:: Work item ::
From the entries that follow, extract each line holding the string "film".

** Opening Input block **

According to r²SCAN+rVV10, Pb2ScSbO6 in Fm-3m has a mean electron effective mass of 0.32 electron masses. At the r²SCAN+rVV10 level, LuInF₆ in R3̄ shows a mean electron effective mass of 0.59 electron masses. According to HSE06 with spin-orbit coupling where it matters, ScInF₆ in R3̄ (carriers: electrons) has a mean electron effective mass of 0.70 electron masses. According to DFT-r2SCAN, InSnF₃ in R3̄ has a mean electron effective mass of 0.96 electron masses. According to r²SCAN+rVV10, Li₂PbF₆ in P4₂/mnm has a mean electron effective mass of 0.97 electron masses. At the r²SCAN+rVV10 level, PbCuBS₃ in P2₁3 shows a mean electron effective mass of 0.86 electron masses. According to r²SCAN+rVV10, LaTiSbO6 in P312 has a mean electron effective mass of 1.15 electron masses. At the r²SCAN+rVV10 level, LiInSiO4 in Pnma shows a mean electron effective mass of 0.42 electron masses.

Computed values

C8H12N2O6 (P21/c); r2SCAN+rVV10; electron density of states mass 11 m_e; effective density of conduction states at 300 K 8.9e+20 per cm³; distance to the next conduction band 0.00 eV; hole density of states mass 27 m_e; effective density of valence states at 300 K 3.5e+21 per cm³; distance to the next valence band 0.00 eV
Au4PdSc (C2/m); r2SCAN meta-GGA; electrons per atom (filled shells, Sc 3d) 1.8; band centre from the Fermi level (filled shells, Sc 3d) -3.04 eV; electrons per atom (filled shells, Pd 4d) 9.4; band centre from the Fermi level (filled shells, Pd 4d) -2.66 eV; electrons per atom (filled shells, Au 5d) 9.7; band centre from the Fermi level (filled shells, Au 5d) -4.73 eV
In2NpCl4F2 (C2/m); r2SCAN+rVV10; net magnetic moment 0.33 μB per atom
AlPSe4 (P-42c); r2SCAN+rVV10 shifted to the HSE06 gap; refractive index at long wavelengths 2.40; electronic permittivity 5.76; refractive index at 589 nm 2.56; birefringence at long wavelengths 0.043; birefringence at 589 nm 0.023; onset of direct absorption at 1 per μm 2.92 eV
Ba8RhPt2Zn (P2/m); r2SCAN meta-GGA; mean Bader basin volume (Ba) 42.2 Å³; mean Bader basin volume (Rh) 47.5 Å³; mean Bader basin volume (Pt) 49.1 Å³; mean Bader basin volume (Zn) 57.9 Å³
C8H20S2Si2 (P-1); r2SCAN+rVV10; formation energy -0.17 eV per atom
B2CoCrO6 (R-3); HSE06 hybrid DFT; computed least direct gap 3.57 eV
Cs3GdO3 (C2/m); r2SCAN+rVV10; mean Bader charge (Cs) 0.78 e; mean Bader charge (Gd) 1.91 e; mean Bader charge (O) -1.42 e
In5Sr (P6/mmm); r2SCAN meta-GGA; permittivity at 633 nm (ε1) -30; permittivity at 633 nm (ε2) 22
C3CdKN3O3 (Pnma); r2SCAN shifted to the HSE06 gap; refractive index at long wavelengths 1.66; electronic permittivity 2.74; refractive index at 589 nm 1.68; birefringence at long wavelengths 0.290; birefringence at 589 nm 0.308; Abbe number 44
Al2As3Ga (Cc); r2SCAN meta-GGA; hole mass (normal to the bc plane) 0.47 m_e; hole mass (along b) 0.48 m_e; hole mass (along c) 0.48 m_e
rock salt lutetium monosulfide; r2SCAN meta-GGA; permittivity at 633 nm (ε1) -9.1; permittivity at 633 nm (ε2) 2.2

** Closing Input block **
** Opening Input block **

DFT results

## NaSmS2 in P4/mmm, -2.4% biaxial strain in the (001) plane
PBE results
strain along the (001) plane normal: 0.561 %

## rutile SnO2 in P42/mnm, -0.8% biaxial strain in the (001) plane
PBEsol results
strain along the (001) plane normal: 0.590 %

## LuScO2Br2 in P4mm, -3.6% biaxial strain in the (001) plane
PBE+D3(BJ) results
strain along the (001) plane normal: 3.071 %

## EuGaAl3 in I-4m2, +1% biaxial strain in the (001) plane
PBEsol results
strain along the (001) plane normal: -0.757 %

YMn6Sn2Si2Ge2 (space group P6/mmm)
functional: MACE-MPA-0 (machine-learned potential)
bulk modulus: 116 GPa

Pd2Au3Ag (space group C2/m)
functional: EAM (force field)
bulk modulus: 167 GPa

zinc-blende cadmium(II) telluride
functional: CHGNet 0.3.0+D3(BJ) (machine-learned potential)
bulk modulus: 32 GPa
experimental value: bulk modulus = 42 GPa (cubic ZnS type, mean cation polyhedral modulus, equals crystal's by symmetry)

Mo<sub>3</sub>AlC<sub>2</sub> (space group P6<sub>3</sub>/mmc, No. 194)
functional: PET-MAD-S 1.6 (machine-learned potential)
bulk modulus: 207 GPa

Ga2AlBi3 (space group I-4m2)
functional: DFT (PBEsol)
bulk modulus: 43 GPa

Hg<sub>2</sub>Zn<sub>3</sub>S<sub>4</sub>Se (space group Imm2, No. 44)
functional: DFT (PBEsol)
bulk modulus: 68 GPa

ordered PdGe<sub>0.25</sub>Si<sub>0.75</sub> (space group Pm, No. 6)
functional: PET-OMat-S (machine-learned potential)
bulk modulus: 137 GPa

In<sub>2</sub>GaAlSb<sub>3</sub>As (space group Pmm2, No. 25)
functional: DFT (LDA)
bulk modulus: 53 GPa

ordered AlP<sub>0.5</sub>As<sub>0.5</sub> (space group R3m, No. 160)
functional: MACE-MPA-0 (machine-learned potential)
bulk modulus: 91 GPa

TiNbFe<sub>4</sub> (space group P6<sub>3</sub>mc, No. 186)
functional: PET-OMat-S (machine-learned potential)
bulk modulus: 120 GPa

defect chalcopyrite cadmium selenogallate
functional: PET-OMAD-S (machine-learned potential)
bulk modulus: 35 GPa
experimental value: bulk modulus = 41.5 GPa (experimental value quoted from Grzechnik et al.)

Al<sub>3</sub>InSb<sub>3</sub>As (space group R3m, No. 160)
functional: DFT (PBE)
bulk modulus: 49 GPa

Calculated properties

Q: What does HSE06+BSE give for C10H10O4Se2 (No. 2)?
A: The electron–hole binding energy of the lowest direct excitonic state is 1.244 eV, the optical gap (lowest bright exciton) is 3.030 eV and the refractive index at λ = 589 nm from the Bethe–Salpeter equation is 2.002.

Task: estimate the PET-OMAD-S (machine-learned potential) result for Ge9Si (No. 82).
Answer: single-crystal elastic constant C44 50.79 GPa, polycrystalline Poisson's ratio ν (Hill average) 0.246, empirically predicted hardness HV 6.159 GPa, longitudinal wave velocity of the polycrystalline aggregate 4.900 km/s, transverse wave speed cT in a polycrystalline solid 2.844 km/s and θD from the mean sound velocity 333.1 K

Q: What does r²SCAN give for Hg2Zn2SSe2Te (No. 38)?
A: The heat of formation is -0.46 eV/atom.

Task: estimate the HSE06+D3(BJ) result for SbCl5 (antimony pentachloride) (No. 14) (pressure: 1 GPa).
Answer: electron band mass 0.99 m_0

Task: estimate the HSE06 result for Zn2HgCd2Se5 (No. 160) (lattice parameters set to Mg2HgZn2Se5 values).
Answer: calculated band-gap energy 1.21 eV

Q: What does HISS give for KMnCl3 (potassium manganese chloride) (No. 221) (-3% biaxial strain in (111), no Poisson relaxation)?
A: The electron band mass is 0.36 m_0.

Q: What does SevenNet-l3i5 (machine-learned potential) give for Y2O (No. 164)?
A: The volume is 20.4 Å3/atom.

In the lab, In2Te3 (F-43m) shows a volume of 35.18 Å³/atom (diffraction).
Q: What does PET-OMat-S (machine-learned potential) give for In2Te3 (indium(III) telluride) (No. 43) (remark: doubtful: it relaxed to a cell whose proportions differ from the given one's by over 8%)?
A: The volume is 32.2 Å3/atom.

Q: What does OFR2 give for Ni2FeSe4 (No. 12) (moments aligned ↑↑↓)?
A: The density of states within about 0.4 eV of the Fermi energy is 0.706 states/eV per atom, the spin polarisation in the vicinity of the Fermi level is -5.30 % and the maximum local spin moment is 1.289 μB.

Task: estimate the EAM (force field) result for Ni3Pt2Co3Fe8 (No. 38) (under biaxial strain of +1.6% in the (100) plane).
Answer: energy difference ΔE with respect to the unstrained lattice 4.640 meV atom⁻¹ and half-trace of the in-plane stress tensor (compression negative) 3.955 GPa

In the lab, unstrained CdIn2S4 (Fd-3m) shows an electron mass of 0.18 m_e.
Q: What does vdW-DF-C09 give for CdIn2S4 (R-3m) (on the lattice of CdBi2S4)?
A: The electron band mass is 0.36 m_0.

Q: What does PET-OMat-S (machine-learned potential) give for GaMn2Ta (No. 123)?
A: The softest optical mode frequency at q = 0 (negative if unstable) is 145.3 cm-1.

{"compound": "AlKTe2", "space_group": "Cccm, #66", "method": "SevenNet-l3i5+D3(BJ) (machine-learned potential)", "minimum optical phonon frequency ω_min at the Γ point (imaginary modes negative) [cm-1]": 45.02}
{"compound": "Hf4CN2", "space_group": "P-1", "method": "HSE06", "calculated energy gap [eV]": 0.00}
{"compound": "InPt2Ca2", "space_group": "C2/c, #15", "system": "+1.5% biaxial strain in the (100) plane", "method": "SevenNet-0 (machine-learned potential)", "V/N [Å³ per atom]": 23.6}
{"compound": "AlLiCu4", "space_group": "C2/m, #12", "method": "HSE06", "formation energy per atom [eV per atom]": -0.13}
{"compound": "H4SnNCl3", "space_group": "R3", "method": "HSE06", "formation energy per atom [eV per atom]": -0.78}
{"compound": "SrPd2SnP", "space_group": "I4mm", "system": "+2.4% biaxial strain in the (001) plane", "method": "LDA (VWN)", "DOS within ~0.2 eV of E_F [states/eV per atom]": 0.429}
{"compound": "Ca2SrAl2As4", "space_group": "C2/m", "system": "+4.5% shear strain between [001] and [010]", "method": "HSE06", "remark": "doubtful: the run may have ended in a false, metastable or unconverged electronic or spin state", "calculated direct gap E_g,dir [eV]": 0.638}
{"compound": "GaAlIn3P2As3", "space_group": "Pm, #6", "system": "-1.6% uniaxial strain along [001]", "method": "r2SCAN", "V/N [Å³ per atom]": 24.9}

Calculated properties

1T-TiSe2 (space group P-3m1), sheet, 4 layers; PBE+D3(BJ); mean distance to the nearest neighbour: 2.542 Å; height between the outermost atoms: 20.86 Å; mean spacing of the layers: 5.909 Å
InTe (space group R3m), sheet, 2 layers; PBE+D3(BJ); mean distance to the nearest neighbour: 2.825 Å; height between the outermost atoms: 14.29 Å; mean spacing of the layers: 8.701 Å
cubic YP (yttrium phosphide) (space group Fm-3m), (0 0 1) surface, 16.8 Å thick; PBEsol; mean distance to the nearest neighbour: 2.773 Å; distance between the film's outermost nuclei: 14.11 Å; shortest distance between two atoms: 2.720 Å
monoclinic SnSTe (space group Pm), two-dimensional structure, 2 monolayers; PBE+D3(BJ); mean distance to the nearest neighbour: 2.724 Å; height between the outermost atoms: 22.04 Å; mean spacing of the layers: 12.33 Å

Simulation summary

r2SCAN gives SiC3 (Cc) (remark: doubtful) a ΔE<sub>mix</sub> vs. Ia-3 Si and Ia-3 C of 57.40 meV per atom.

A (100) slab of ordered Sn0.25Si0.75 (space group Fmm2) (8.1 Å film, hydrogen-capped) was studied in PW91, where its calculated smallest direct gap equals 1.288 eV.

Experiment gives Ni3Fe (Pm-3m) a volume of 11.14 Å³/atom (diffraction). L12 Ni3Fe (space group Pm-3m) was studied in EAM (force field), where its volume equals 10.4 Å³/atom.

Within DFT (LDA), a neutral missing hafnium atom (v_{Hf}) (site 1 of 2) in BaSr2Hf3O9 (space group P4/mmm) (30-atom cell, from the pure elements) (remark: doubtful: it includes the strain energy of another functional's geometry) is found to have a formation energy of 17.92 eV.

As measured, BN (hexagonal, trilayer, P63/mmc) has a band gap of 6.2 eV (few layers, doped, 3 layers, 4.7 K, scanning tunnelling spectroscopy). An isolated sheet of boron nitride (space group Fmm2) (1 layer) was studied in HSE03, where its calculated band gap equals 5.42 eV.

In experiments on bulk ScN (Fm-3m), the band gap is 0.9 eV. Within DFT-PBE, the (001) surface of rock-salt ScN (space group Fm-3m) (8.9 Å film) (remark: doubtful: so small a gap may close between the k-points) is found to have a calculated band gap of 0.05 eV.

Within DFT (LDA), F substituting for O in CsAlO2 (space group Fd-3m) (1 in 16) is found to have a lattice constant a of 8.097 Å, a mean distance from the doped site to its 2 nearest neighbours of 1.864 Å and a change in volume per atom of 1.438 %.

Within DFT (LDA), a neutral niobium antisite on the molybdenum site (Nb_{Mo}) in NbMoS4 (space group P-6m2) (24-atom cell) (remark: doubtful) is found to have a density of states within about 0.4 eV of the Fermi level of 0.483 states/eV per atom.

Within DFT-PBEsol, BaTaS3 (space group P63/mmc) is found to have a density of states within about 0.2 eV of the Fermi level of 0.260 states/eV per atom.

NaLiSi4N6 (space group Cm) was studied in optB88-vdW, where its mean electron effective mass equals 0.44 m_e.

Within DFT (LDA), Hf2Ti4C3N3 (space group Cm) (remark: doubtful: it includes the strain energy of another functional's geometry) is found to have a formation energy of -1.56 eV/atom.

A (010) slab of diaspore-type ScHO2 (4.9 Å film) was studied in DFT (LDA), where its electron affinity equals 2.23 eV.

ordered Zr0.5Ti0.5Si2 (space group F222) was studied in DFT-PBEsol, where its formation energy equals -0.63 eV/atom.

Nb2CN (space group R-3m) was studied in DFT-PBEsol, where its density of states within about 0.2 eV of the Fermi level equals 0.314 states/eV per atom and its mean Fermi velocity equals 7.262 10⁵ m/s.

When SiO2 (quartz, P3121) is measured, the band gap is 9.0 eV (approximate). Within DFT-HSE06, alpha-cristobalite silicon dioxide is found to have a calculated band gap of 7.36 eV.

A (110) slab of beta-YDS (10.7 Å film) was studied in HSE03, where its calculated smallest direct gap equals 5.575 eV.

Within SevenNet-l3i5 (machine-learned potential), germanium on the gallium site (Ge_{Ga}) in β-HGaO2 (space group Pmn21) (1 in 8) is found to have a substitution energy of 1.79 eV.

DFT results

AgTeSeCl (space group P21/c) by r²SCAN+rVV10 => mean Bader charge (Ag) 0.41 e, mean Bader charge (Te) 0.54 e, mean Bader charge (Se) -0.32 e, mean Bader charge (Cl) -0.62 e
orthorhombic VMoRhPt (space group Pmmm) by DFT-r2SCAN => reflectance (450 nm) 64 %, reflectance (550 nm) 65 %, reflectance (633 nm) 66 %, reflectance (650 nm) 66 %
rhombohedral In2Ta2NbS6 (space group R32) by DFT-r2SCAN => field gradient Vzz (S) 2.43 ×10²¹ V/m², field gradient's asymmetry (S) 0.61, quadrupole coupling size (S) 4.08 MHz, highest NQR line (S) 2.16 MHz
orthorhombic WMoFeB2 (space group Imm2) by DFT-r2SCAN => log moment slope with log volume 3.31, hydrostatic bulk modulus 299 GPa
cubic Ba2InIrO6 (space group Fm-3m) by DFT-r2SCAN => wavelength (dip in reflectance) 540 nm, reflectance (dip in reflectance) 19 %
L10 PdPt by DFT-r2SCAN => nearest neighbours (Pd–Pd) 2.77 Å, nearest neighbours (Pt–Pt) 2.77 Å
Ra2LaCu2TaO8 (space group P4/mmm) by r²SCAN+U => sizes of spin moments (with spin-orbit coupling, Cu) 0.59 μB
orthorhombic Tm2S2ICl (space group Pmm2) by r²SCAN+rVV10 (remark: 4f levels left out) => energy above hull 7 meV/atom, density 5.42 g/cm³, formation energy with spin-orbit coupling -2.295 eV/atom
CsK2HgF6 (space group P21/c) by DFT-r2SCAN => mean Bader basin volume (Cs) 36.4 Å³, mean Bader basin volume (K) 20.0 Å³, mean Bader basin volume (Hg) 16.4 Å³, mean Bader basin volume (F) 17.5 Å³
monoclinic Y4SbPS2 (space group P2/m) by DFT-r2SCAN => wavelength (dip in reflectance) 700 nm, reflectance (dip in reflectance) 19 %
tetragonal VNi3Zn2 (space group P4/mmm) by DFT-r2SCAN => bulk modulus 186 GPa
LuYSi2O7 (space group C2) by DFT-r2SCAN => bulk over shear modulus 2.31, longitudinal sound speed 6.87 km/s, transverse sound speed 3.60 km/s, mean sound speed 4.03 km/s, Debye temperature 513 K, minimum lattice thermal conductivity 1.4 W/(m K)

** Closing Input block **

:: Answer box ::
cubic YP (yttrium phosphide) (space group Fm-3m), (0 0 1) surface, 16.8 Å thick; PBEsol; mean distance to the nearest neighbour: 2.773 Å; distance between the film's outermost nuclei: 14.11 Å; shortest distance between two atoms: 2.720 Å
A (100) slab of ordered Sn0.25Si0.75 (space group Fmm2) (8.1 Å film, hydrogen-capped) was studied in PW91, where its calculated smallest direct gap equals 1.288 eV.
In experiments on bulk ScN (Fm-3m), the band gap is 0.9 eV. Within DFT-PBE, the (001) surface of rock-salt ScN (space group Fm-3m) (8.9 Å film) (remark: doubtful: so small a gap may close between the k-points) is found to have a calculated band gap of 0.05 eV.
A (010) slab of diaspore-type ScHO2 (4.9 Å film) was studied in DFT (LDA), where its electron affinity equals 2.23 eV.
A (110) slab of beta-YDS (10.7 Å film) was studied in HSE03, where its calculated smallest direct gap equals 5.575 eV.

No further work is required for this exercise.